The Academy of Canadian Cinema & Television bestowed eight prizes - including Best Actress (Lubna Azabal), Best Director and Best Adapted Screenplay - upon Denis Villeneuve's critically acclaimed drama about a brother and sister investigating their mother's past, while Richard J. Lewis's adaptation of Mordecai Richler's final novel brought home seven statuettes, including Best Actor (Paul Giamatti), Best Supporting Actor (Dustin Hoffman) and Best Supporting Actress (Minnie Driver).
Incendies also took Cinematography, Film Editing, Sound and Sound Editing, while Barney's Version won for Art Direction, Costume Design, Make-Up and Original Score.

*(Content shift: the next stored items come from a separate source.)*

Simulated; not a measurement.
{"material": "amorphous Si₆₈B₃₂ at 2.397 g/cm³", "family": "covalent amorphous films", "design": {"base": "Si", "second": "B", "second_percent": 32, "third": null, "third_percent": 0, "fourth": null, "fourth_percent": 0, "packing": 102}, "nominal_atomic_percent": {"B": 32.0, "Si": 68.0}, "method": "One cell of this glass, which learned potentials quenched from the melt and DFT then relaxed. One cell's values scatter about the glass's. Springs hindered gas molecules from forming while it was hot, and where there is Si they also hinder any O from bonding to C or H. The density is an input. So fast a quench leaves far more dangling bonds than a real film has, and the composition may really crystallise or unmix. VASP then calculated the cells in r²SCAN+rVV10 at one k-point, without spin. A cell counts as relaxed if no force is over 0.15 eV/Å. A learned potential proposes how the ions follow a strain or a field, and directions in which it slides are pinned. That can leave one cell's modulus a fifth too high. The moduli are Voigt's averages, an upper bound. Neighbours are counted within 0.4 Å of the sum of their covalent radii but not across four-membered rings, and their means are over the atoms other than hydrogen. The mean bond length averages each kind of bond's median, and leaves out bonds to hydrogen. The formation energy is from the elements' crystals and molecules, whose runs had their own cutoff and k-meshes, with no correction. The electrons' responses are plain r²SCAN's. The spectrum is of independent electrons on a finer mesh, with the empty bands raised by HSE06's shift. The index is at 633 nm, from ε∞ in a finite field, with that spectrum's dispersion. A defect's absorption can pull a cell's index below √ε∞.", "check_against_measurements": {"summary": "Against measurements on deposited films, at their measured densities, this method's mean error, and its root-mean-square error in a change, were: Young's modulus 15% high and 31% (9 cases, and 4 with no value); index 31% high and 76% (10 cases, and 7 with no value); dielectric constant κ 4% low and 23% (13 cases, and 1 with no value). Over amorphous materials of all sorts, they were 1% high and 2% for 50 bond lengths, and 1% high and 13% for 53 coordination numbers. The index did no better than predicting no change. No formation energy or thermal conductivity was compared.", "properties": {"Young's modulus": {"bar": "missed, with an error in a change of 31%, against a bar of 22% and 143% for predicting no change", "least_change_taken_as_resolved": "37%"}, "dielectric constant κ": {"bar": "missed, with an error in a change of 23%, against a bar of 15% and 40% for predicting no change", "least_change_taken_as_resolved": "27%"}, "mean bond length": {"bar": "missed, with an error in a change of 2.7% among films, against a bar of 2% and 22% for predicting no change", "least_change_taken_as_resolved": "4%"}, "mean coordination number": {"bar": "missed, with an error in a change of 13% (15% among films), against a bar of 10% and 69% for predicting no change", "least_change_taken_as_resolved": "17%"}}, "failed": {"refractive index": "an error in a change of 76%, against a bar of 3.5% and 18% for predicting no change"}}, "atoms_in_the_cell": {"B": 32, "Si": 68}, "density_g_per_cm3": 2.397, "youngs_modulus_gpa": 137.275, "mean_coordination": 4.56, "mean_bond_length_angstrom": 2.128, "formation_energy_ev_per_atom": 0.27, "pressure_gpa": 0.513, "bulk_modulus_gpa": 96.183, "shear_modulus_gpa": 54.383, "hse06_gap_between_levels_at_gamma_ev": 0.303, "failures": ["It gave no response to a field. Its gap in r²SCAN is under 0.25 eV, which is too narrow for a finite field."], "structure_from_the_learned_potential": {"cubic_cell_side_angstrom": 11.604, "positions_angstrom": {"B": [[7.46, 1.796, 9.078], [4.918, 5.175, 8.313], [3.87, 1.845, 7.134], [0.661, 8.51, 2.416], [3.51, 10.98, 8.55], [3.201, 10.956, 5.687], [2.784, 7.791, 4.105], [4.11, 8.435, 3.069], [5.387, 0.883, 6.958], [4.483, 0.855, 8.485], [2.523, 0.94, 6.355], [3.388, 8.342, 1.39], [7.438, 7.005, 2.86], [6.352, 5.885, 7.572], [1.901, 9.318, 1.478], [3.144, 7.027, 2.522], [5.146, 10.91, 7.966], [3.433, 9.873, 2.187], [2.733, 0.86, 8.126], [1.175, 8.556, 4.05], [6.473, 9.042, 5.555], [10.932, 5.845, 0.019], [2.331, 10.988, 7.212], [6.642, 6.005, 4.111], [1.462, 7.074, 3.173], [1.807, 7.571, 1.491], [4.136, 0.908, 5.624], [10.53, 6.899, 6.413], [9.514, 6.271, 5.187], [11.162, 5.439, 5.653], [3.763, 10.038, 7.139], [9.682, 8.089, 5.457]], "Si": [[10.368, 8.815, 1.862], [5.145, 4.664, 3.991], [6.702, 2.938, 1.203], [8.366, 9.47, 6.059], [8.821, 0.134, 5.704], [4.05, 5.262, 2.068], [8.457, 3.327, 6.053], [5.854, 5.057, 0.48], [0.3, 1.576, 3.487], [2.641, 4.494, 10.957], [11.275, 5.301, 9.739], [9.939, 6.62, 8.316], [4.9, 4.192, 10.096], [9.107, 7.888, 3.562], [7.912, 5.531, 8.651], [9.348, 11.005, 1.612], [9.888, 8.483, 9.669], [6.416, 9.501, 8.861], [0.334, 3.755, 2.594], [10.484, 3.388, 8.662], [1.635, 3.935, 8.938], [0.958, 5.338, 4.162], [3.014, 6.839, 5.79], [8.892, 3.06, 0.34], [0.556, 10.116, 7.365], [6.157, 7.856, 7.213], [5.555, 1.844, 9.839], [9.633, 7.382, 0.105], [0.039, 8.604, 5.686], [4.131, 0.09, 1.944], [10.157, 1.043, 0.073], [0.535, 9.143, 9.499], [9.601, 0.862, 3.486], [7.358, 6.962, 0.789], [10.746, 1.12, 9.063], [5.091, 0.849, 3.929], [3.057, 9.981, 10.172], [5.293, 10.707, 5.832], [8.472, 0.24, 9.816], [3.828, 6.734, 9.296], [1.403, 1.662, 9.402], [6.303, 2.72, 3.489], [3.897, 8.112, 7.425], [5.978, 8.018, 3.924], [2.694, 9.867, 4.037], [7.608, 5.521, 5.861], [5.704, 0.958, 0.394], [0.917, 1.008, 11.592], [1.232, 6.371, 11.598], [8.76, 5.443, 3.354], [6.448, 8.858, 11.167], [1.461, 6.953, 9.159], [7.317, 1.54, 7.068], [10.794, 0.306, 6.89], [4.216, 8.269, 11.156], [2.423, 3.645, 1.494], [8.616, 9.956, 8.426], [7.401, 10.932, 0.235], [10.156, 4.703, 1.443], [3.12, 4.633, 5.221], [3.571, 3.893, 7.379], [10.861, 3.591, 6.376], [8.559, 2.99, 3.771], [0.914, 6.567, 6.817], [8.346, 3.481, 9.67], [1.266, 10.338, 11.478], [2.156, 1.383, 1.952], [0.701, 1.714, 5.782]]}}, "structure_relaxed_by_dft": {"cubic_cell_side_angstrom": 11.604, "positions_angstrom": {"B": [[7.497, 1.871, 9.049], [4.826, 5.177, 8.325], [3.896, 1.838, 7.117], [0.62, 8.443, 2.411], [3.529, 10.972, 8.591], [3.188, 10.928, 5.706], [2.786, 7.777, 4.078], [4.157, 8.373, 3.051], [5.429, 0.867, 6.935], [4.525, 0.853, 8.483], [2.543, 0.923, 6.358], [3.43, 8.318, 1.395], [7.449, 7.02, 2.861], [6.294, 5.894, 7.604], [1.942, 9.355, 1.59], [3.153, 7.002, 2.499], [5.177, 10.89, 8.0], [3.531, 9.843, 2.201], [2.77, 0.861, 8.142], [1.164, 8.539, 4.007], [6.496, 9.097, 5.458], [10.916, 5.833, 0.091], [2.329, 10.985, 7.247], [6.7, 5.934, 4.108], [1.482, 7.018, 3.153], [1.804, 7.575, 1.479], [4.178, 0.836, 5.602], [10.519, 6.922, 6.455], [9.536, 6.265, 5.203], [11.189, 5.451, 5.678], [3.742, 10.006, 7.181], [9.706, 8.12, 5.438]], "Si": [[10.361, 8.789, 1.804], [5.09, 4.739, 3.994], [6.693, 2.976, 1.187], [8.377, 9.497, 6.016], [8.871, 0.153, 5.747], [4.028, 5.243, 2.039], [8.498, 3.308, 5.984], [5.813, 5.063, 0.442], [0.305, 1.553, 3.509], [2.587, 4.394, 10.938], [11.219, 5.398, 9.787], [9.883, 6.666, 8.339], [4.847, 4.172, 10.085], [9.179, 7.828, 3.552], [7.848, 5.59, 8.682], [9.368, 10.981, 1.576], [9.865, 8.526, 9.696], [6.482, 9.463, 8.819], [0.295, 3.725, 2.616], [10.563, 3.395, 8.677], [1.543, 3.945, 8.889], [0.938, 5.316, 4.145], [2.987, 6.864, 5.792], [8.871, 3.059, 0.333], [0.55, 10.121, 7.436], [6.147, 7.856, 7.14], [5.571, 1.895, 9.837], [9.602, 7.357, 0.106], [0.043, 8.654, 5.697], [4.158, 0.073, 1.837], [10.205, 1.064, 0.082], [0.542, 9.136, 9.593], [9.626, 0.778, 3.478], [7.325, 6.942, 0.75], [10.738, 1.143, 9.162], [4.821, 1.146, 3.772], [3.077, 9.992, 10.239], [5.263, 10.605, 5.969], [8.373, 0.239, 9.76], [3.762, 6.742, 9.257], [1.436, 1.677, 9.409], [6.273, 2.809, 3.484], [3.912, 8.09, 7.431], [6.02, 8.034, 3.851], [2.741, 9.827, 4.01], [7.674, 5.495, 5.889], [5.773, 0.963, 0.371], [0.967, 1.053, 11.597], [1.229, 6.306, 0.027], [8.739, 5.434, 3.371], [6.433, 8.845, 11.135], [1.423, 6.946, 9.142], [7.343, 1.563, 7.036], [10.818, 0.326, 6.976], [4.207, 8.209, 11.149], [2.37, 3.633, 1.494], [8.672, 10.002, 8.39], [7.418, 10.9, 0.214], [10.106, 4.667, 1.473], [3.068, 4.65, 5.211], [3.53, 3.892, 7.358], [10.862, 3.592, 6.379], [8.557, 2.86, 3.713], [0.899, 6.635, 6.801], [8.399, 3.542, 9.669], [1.305, 10.388, 11.57], [2.193, 1.361, 1.995], [0.71, 1.722, 5.808]]}}, "run_times": ["melt and quenches on learned NEPs in LAMMPS, and an anneal on PET-MAD-S 1.6, 6 runs (100 atoms): 1,942 to 2,372 s each on 4 vCPUs (Intel Xeon).", "r²SCAN+rVV10 relaxation in VASP, 6 runs (100 atoms): 393 to 1,032 s each on 16 vCPUs (AMD EPYC).", "r²SCAN response to a field in VASP, with no result, 2 runs: 47 to 62 s each on 16 vCPUs (AMD EPYC).", "r²SCAN+rVV10 elastic constants in VASP, 6 runs (100 atoms): 418 to 1,713 s each on 16 vCPUs (AMD EPYC, Intel Xeon).", "HSE06 levels in VASP, 4 runs (100 atoms): 82 to 157 s each on 16 vCPUs (AMD EPYC).", "r²SCAN optical spectrum in VASP, 4 runs (100 atoms): 173 to 409 s each on 16 vCPUs (AMD EPYC, Intel Xeon).", "r²SCAN response to a field in VASP, 2 runs (100 atoms): 2,022 to 2,172 s each on 16 vCPUs (AMD EPYC).", "r²SCAN+rVV10 force constants in VASP, 2 runs (100 atoms): 329 to 524 s each on 16 vCPUs (AMD EPYC, Intel Xeon)."]}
1.63 eV, against a bar of 0.50 and 1.60 for predicting no change"}}, "known_limit": "Against 12 measured cases on GaN and SiC, ten of this method's conduction edges were within about 0.8 eV, as often high as low. MgO's was about 3 eV too low, and that of an oxide of Al and Ti 1.5 eV too high. So a change in the barrier for electrons between insulators was no better than predicting none.", "caveats": ["By our own rule, a cell is partly crystallised if its cations' strongest Bragg peak is over half a perfect crystal's. Glassy ones have 0.15 to 0.4 of it, and some lie between.", "The hybrid's gaps of these glasses can miss those of real films by about 2 eV either way. Silica's is 9.9 eV against a measured 8.9 (Afanas'ev and Stesmans, 2000), and MgO's barriers on GaN are 2.3 eV for holes and 0.1 for electrons, against a measured 1.2 and 2.8 (Supardan and colleagues, 2019)."], "quench_ps": 13.8, "partly_crystallised": false, "strongest_bragg_peak_of_the_cations": 0.273, "barriers_ev": {"electrons": 0.121, "holes": 2.189}, "r2scan_gap_at_one_k_point_ev": 2.615, "largest_force_left_ev_angstrom": 0.13, "structure_from_learned_potential": {"lattice_angstrom": [[9.228, 5.328, 0.0], [-9.228, 5.328, 0.0], [0.0, 0.0, 45.887]], "sites_fractional": [["Si", 0.0022, 0.5025, 0.5983], ["Si", 0.166, 0.8358, 0.5972], ["Si", 0.996, 0.0058, 0.5956], ["Si", 0.1648, 0.3347, 0.5959], ["Si", 0.3339, 0.6692, 0.5964], ["Si", 0.328, 0.167, 0.5975], ["Si", 0.5011, 0.5025, 0.5982], ["Si", 0.6648, 0.8363, 0.5968], ["Si", 0.4976, 1.0, 0.5979], ["Si", 0.6664, 0.3392, 0.5986], ["Si", 0.836, 0.6742, 0.5983], ["Si", 0.8307, 0.1699, 0.5981], ["C", 0.166, 0.6681, 0.5836], ["C", 0.3326, 0.0021, 0.584], ["C", 0.1646, 0.1688, 0.5824], ["C", 0.3345, 0.5021, 0.5837], ["C", 0.4989, 0.8353, 0.5831], ["C", 0.4986, 0.3346, 0.5846], ["C", 0.6676, 0.6694, 0.5841], ["C", 0.8291, 0.0035, 0.5829], ["C", 0.664, 0.1703, 0.5847], ["C", 0.8351, 0.505, 0.5849], ["C", 0.9996, 0.838, 0.5837], ["C", 0.9975, 0.3353, 0.5835], ["Si", 0.1663, 0.6666, 0.5425], ["Si", 0.3333, 0.0003, 0.5427], ["Si", 0.1664, 0.1669, 0.5419], ["Si", 0.3339, 0.5004, 0.5425], ["Si", 0.4998, 0.8337, 0.5422], ["Si", 0.4999, 0.3334, 0.5429], ["Si", 0.6669, 0.667, 0.5427], ["Si", 0.8324, 0.0009, 0.5422], ["Si", 0.666, 0.1674, 0.543], ["Si", 0.8337, 0.5009, 0.543], ["Si", 0.9997, 0.8338, 0.5425], ["Si", 0.9992, 0.3336, 0.5425], ["C", 0.1667, 0.5, 0.5287], ["C", 0.3333, 0.8333, 0.5287], ["C", 0.1667, 1.0, 0.5287], ["C", 0.3333, 0.3333, 0.5287], ["C", 0.5, 0.6667, 0.5287], ["C", 0.5, 0.1667, 0.5287], ["C", 0.6667, 0.5, 0.5287], ["C", 0.8333, 0.8333, 0.5287], ["C", 0.6667, 1.0, 0.5287], ["C", 0.8333, 0.3333, 0.5287], ["C", 0.0, 0.6667, 0.5287], ["C", 0.0, 0.1667, 0.5287], ["Si", 0.1667, 0.5, 0.4875], ["Si", 0.3333, 0.8333, 0.4875], ["Si", 0.1667, 1.0, 0.4875], ["Si", 0.3333, 0.3333, 0.4875], ["Si", 0.5, 0.6667, 0.4875], ["Si", 0.5, 0.1667, 0.4875], ["Si", 0.6667, 0.5, 0.4875], ["Si", 0.8333, 0.8333, 0.4875], ["Si", 0.6667, 1.0, 0.4875], ["Si", 0.8333, 0.3333, 0.4875], ["Si", 0.0, 0.6667, 0.4875], ["Si", 0.0, 0.1667, 0.4875], ["C", 0.1667, 0.6667, 0.4737], ["C", 0.3333, 0.0, 0.4737], ["C", 0.1667, 0.1667, 0.4737], ["C", 0.3333, 0.5, 0.4737], ["C", 0.5, 0.8333, 0.4737], ["C", 0.5, 0.3333, 0.4737], ["C", 0.6667, 0.6667, 0.4737], ["C", 0.8333, 0.0, 0.4737], ["C", 0.6667, 0.1667, 0.4737], ["C", 0.8333, 0.5, 0.4737], ["C", 0.0, 0.8333, 0.4737], ["C", 0.0, 0.3333, 0.4737], ["Si", 0.1667, 0.6667, 0.4326], ["Si", 0.3333, 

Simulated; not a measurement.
{"formula": "CoPt", "space_group": "P4/mmm", "property": "dilute substitutional solute", "of": {"solute": "Sn"}, "method": {"name": "r²SCAN supercell, relaxed in a fixed cell and corrected for its strain", "program": "dft", "known_error": "In pure non-magnetic metals, plain r²SCAN missed 22 measured heats of solution by 0.13 eV on average and up to 0.5, 32 changes of volume by 0.6 Å³ and up to 3.8, with transition metals' the worst, and 18 bindings with a vacancy by 0.07 eV and up to 0.2, and all three heats at saturation were 0.3 to 0.7 eV too high; no compound was checked; no magnet was checked in this functional."}, "notes": ["One atom of Sn took the place of one of Co or Pt in a ferromagnetic supercell of 64 atoms that repeats every 10.6 Å, and the atoms were relaxed in the fixed cell. Each of two unlike sites was calculated.", "No site between the atoms was calculated. Each relaxation kept its starting symmetry, so a lower form with less would have been missed. Zero-point motion and the entropy of vibrations are left out.", "The values leave out spin–orbit coupling.", "The remaining notes are on the crystal's structure and ground state.", "r²SCAN puts the magnetic metals Cr, Fe and Co too low in energy beside many of their compounds, so one that has been made can seem unstable, most of all where that element is among its competing phases.", "r²SCAN can give a metal moments that are too large, or that the real one lacks, and can choose the wrong order."], "caution": "Some of these results are doubtful; see the notes after them.", "structure": {"cell": {"a": 2.675, "c": 3.732}, "sites": [["Co", "1a", 0, 0, 0], ["Pt", "1d", 0.5, 0.5, 0.5]], "relaxed_in": "r²SCAN", "starting_structure": "a measured one from the Crystallography Open Database"}, "values": {"replaces": "Co", "heat_of_solution_from_its_element_eV": -0.44, "chemical_potential_of_the_replaced_atom_for_that_heat_from_its_element_eV": -0.1, "heat_of_solution_at_saturation_eV": 0.59, "change_of_volume_Å3_per_solute_atom": 9.8}, "ground_state": {"method": "r²SCAN", "program": "dft", "energy_above_hull_meV_per_atom": 2, "magnetic_order": "ferromagnetic"}, "notes_on_the_results": {"notes": ["Its heat of solution on Co is −0.44 eV, counted from grey Sn (space group Fd-3m), so dissolving it gives off heat. That is for the growth of the host that favours the solute most, with a chemical potential, counted from the element at 0 K, of −0.10 eV for Co, in equilibrium with solid CoPt₂ from Alexandria. It would be 0.32 eV on Pt, in the growth that favours each. At saturation the heat on Co is 0.59 eV, with chemical potentials, counted from the elements at 0 K, of −1.03 eV for Sn and −0.10 eV for Co, in equilibrium with solid PtSn from the Materials Project. The higher that is, the less dissolves. r²SCAN puts grey tin about 0.1 eV too low beside the metal, which raises a heat that is counted from it.", "Relaxing moves the nearest atoms: 8 Pt by 0.05 Å outwards on average; 4 Co by 0.13 Å outwards on average. By the cell's stress and the host's bulk modulus, each atom of Sn would swell the crystal by 9.8 Å³, or 73% of a mean atom's volume. For the fixed cell's strain, 0.05 eV has been taken off its energy there. For so large a misfit, larger cells changed the heats by up to 0.2 eV in our tests. The Sn has next to no moment. It changes the crystal's net moment by −3.02 μB."]}, "run_times": {"this_property": ["Choice of a supercell: 5 s on 16 vCPUs (Intel Xeon).", "r²SCAN single point, 3 runs (2 atoms, 6,144 k-points, spin-polarised): 11 to 41 s each on 4 vCPUs, summing to 93 s.", "r²SCAN single point, 2 runs (64 atoms, 192 k-points, spin-polarised): 6.3 to 8.3 min each on 16 vCPUs (AMD EPYC).", "r²SCAN relaxation in a fixed cell, 4 runs (64 atoms, 16 k-points, spin-polarised): from 78 s (5 steps) to 2.2 min (6 steps) on 16 vCPUs (AMD EPYC), summing to 6.8 min.", "Together these used 5.8 vCPU-hours.", "Its runs, timed or not, include those on the perfect crystal, but not any shared ones behind its elements' energies and its competing phases."]}}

The two movies dominated the awards so thoroughly that only one other feature managed to bring home any awards. Jacob Tierney's The Trotsky won Best Song, for Mary Milne's Already Gone, and Best Original Screenplay. Shut out entirely were Trigger - thought to have a shot at a posthumous Best Actress prize for Tracy Wright's final performance - Splice, Gunless, FUBAR II, The Wild Hunt, 10½, High Life, Grown Up Movie Star and Crackie, among others.
Best Documentary Feature went to Lixin Fan's Last Train Home; the NFB's Lipsett Diaries was named Best Animated Short, and Lisa Jackson's Savage won Best Live-Action Short Drama.
Resident Evil: Afterlife was given the Golden Reel Award, annually bestowed upon the highest-grossing Canadian production. It's earned more than $7 million domestically, and $280 million worldwide.
The awards were handed out in Ottawa at the National Arts Centre in a ceremony hosted by William Shatner.